• Task instructions
In the thread about the while loop operator, what is iteri used as, according to the comment that describes the cond input?

[Passage for review]

ManfeiBai commented 1 week ago

Question:

  1. Should the condition input be a constant?

for while operator test: https://github.com/pytorch/xla/blob/master/test/test_while_loop.py#L28:

def test_while_loop_addition(self):
    device = xm.xla_device()

    def cond_fn(iteri, x):
      return iteri > 0

    def body_fn(iteri, x):
      return iteri - 1, torch.add(x, 1)

    init_val = torch.tensor(3, dtype=torch.int32, device=device)
    iteri = torch.tensor(10, device=device)
    _, res_with_loop = while_loop(cond_fn, body_fn, (iteri, init_val))
    _, res_without_loop = _fake_while_loop(cond_fn, body_fn, (iteri, init_val))
    self.assertTrue(torch.all(torch.eq(res_with_loop, res_without_loop)))

cond input has iteri and x: iteri is the iteriator used as trip count, it get initialized and get changed in each trip; x is the carry value to be executed in each trip;

due to iteri and x need to be changed in each trip, so do we have more context for requirement for the condition input be a constant, any use cases?

or you want to try _xla_while_loop_wrapper like the above comment?

  1. I see some constraints for the while op, plan to make it workable for different values of inputs?

yes, there are some constraints for the while_loop(XLA::While), such as:

these constraints are limited due to XLA:While op limitation to run on TPU;

for make it workable for different values of inputs, do we have use/test case for example?

aws-rhsoln commented 1 week ago

So for the while loop unroller pass in openxla, the condition input to the while loop needs to be a constant for the unroller pass to determine the trip count.

Can you expand a bit more on the mnist model example? Are we planning to do grad accumulation using this while loop ?

[/Passage for review]
[Stored data]

Approximate values from a learned model for known or invented materials (not simulated directly)

We ran ML-r2SCAN+rVV10 on a (010)-oriented CsAgCuVTe₄ surface [Pna2₁] and found that its surface energy σ is 0.2 J m⁻².

We ran ML-DFT (r2SCAN) on a (10-10)-oriented LiCoCu₂ surface [P-6m2] and found that its surface energy σ is 1.2 J m⁻².

We ran ML-DFT (r2SCAN) on a (010)-oriented Hf₃Nb₈PdPt₃ surface [P2/m] and found that its surface energy σ is 2.3 J m⁻².

We ran ML-r2SCAN+rVV10 on the (001) surface of Cu(BrO3)2 [P21/m] and found that its surface energy σ is 0.3 J m⁻².

We ran ML-r2SCAN+rVV10 on a (0001)-oriented YMg₂Bi₂ surface [P-3m1] and found that its surface energy σ is 0.5 J m⁻².

When a (102)-oriented lanthanum oxynitrate surface [Amm2] is calculated with ML-r2SCAN+U, the surface energy σ is 0.4 J m⁻².

We ran ML-DFT (r2SCAN) on a (10-12)-oriented lanthanum metaborate surface [P6₃] and found that its surface energy σ is 0.7 J m⁻².

We ran ML-DFT (r2SCAN) on the (211) surface of Hf2CoIrSb2 [I-42d] and found that its surface energy σ is 2.0 J m⁻².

{"formula": "Al4Cr6CN", "sg": "P4_132, No. 213", "xc": "ML-r²SCAN", "hydrostatic bulk modulus [GPa]": 132}
{"formula": "Sb2IrRh3Se6", "sg": "Pm, No. 6", "xc": "ML-r²SCAN", "hydrostatic bulk modulus [GPa]": 119}
{"formula": "Ca8IrAl2", "sg": "C2/m, No. 12", "xc": "ML-r²SCAN", "hydrostatic bulk modulus [GPa]": 30}
{"formula": "InSn5Te6", "sg": "C2/m", "xc": "ML-r2SCAN+rVV10", "hydrostatic bulk modulus [GPa]": 47}
{"formula": "Pt2Co2VIrGa2", "sg": "P-4m2, No. 115", "xc": "ML-r²SCAN", "hydrostatic bulk modulus [GPa]": 214}
{"formula": "YAl2B2", "sg": "P4/mmm", "xc": "ML-r²SCAN", "hydrostatic bulk modulus [GPa]": 126}
{"formula": "ZrIrZn2", "sg": "Cmcm, No. 63", "xc": "ML-r²SCAN", "hydrostatic bulk modulus [GPa]": 148}
{"formula": "Zr2Cu5Zn12", "sg": "R-3m, No. 166", "xc": "ML-r²SCAN", "hydrostatic bulk modulus [GPa]": 125}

| Formula | Space group | Functional | Bulk modulus [GPa] |
|---|---|---|---|
| Ca4La6IrPd39Ga10 | Pmmm | ML-DFT (r2SCAN) | 128 |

- (001) NaInSiO$_{4}$ surface (P2$_{1}$/c, #14): ML-r²SCAN+rVV10 ionization potential (IP) 6.23 eV
- amorphous Si$_{0.75}$B$_{0.25}$O$_{1.29}$N$_{0.39}$: ML-r²SCAN with HSE06's shift (remark: a learned potential made the glass; this method failed a lab check) predicted optical band gap (Tauc) 5.68 eV
- amorphous Te$_{56}$As$_{19}$Ge$_{16}$Se$_{9}$: an ML model of a learned potential volumetric mass density 5.13 g/cm^3
- Rb$_{2}$Tl$_{2}$PdO$_{6}$ (C2/m, #12): ML-r²SCAN average electron effective mass 0.75 m0
- (10$\bar{3}$) FeSeS surface (P2/m, #10): ML-r²SCAN ionization potential (IP) 5.04 eV
- In$_{0.5625}$Ga$_{0.4375}$As$_{0.1875}$P$_{0.8125}$/MgSe interface on GaAs(001): ML-HSE06+SOC (remark: this method failed a lab check) barrier height for electrons going from the first layer to the second layer 0.44 eV
- Y (I$\bar{4}$3m, #217), Rh as a dilute alloying solute: ML-r²SCAN solution energy E$_{sol}$ (elemental solute reference) -1.06 eV
- RbAc3Sb2Te2 (R-3m), (0001) surface: ML-r²SCAN+rVV10 ionization potential (IP) 1.65 eV
- (02$\bar{2}$1) TaS surface (R$\bar{3}$m, #166): ML-RPBE DFT (RPBE) adsorption energy for N* -0.92 eV
- Si (100)/Bi$_{2}$TeO$_{6}$ (110): ML-r²SCAN+rVV10 with HSE06 band edges barrier height for holes going from the film to the substrate 2.24 eV
- amorphous ZrO$_{2}$-SrO-Ta$_{2}$O$_{5}$ (molar ratio 58.9:30:11.1): ML-r²SCAN with HSE06's shift (remark: a learned potential made the glass; this method failed a lab check) predicted optical band gap (Tauc) 5.14 eV
- amorphous MgO-Al$_{2}$O$_{3}$-SiO$_{2}$-Y$_{2}$O$_{3}$ (molar ratio 41.8:19.6:27.5:11.1): ML-r²SCAN (remark: a learned potential made the glass) predicted electronic band gap taking tail states into account 4.21 eV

{"compound": "Ba8Al8H8Pd7Pt", "space_group": "P3m1", "method": "ML-r2SCAN+rVV10", "density [g/cm³]": 5.61}
{"compound": "ZnTi2O6", "space_group": "Pbcn", "method": "ML-HSE", "density [g/cm³]": 4.71}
{"formula": "TcZnSn4", "sg": "I4/mcm", "xc": "ML-r2SCAN", "plasma frequency [eV]": 3.27}
{"formula": "cubic BaF2(111)/trigonal GeO2(10-11) junction", "xc": "ML-r²SCAN+rVV10", "remark": "this method failed a lab check", "work of interfacial separation [J/m2]": 0.93}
{"formula": "amorphous germanium-silicon-antimony-selenium-sulfur (24 at.% Ge, 10 at.% Si, 28 at.% Sb, 16 at.% Se and 22 at.% S)", "xc": "ML-HSE06", "remark": "a learned potential made the glass", "estimated electronic gap not counting tail states [eV]": 1.67}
* TlOsF6 (R-3m, #166): ML-r²SCAN shifted to the HSE06 gap direct absorption coefficient at 589 nm 0.0 per μm
* Ba5Sn3 (P63/mcm, #193): ML-r²SCAN+rVV10 phonon free energy at 1000 K -610 meV atom⁻¹
* Rb3Nd6Ta2NbO18 (P21/c, #14): ML-HSE06 α_el 48.1 Å³ per formula unit
* CuSnS2 (P63/mmc, #194): ML-r2SCAN volume scaling exponent of the magnetic moment 1.43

BaSrCa₁₂Ge₇ (P1̄, triclinic); ML-r²SCAN; elastic stiffness C12 20 GPa
SrPdPt (Imma, orthorhombic); ML-r²SCAN; estimated SOC-corrected band gap 0.00 eV
Ca₃Nb₂O₈ (R3̄m, rhombohedral), substitutional Li on the Ca site; ML-r2SCAN with HSE06 band edges (remark: further charges may be stable); (0/-) charge transition level below the CBM 4.81 eV
Mg₅MnSb₄ (P3m1, trigonal); ML-r2SCAN+rVV10 and r2SCAN; Fröhlich coupling constant α for electrons 0.59
BaTbBi (P6̄2m, hexagonal); ML-r2SCAN+rVV10; elastic stiffness C12 25 GPa
discandium trisulfide (P1̄, triclinic), substitutional P on the S site, at the allowed chemical potentials that minimize its formation energy; ML-r2SCAN with HSE06 band edges (remark: further charges may be stable); E_f(q = -1, E_F = E_VBM) 2.41 eV
Sc₂O₂S(0001) on YAlO₃(110); ML-r2SCAN+rVV10; potential step due to the interface dipole 0.33 eV
TiFeGe₄ (Cmmm, orthorhombic); ML-r²SCAN; Fermi-surface rms average of v_F 3.99 ×10⁵ m/s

[/Stored data]

• Written reply
The trip count.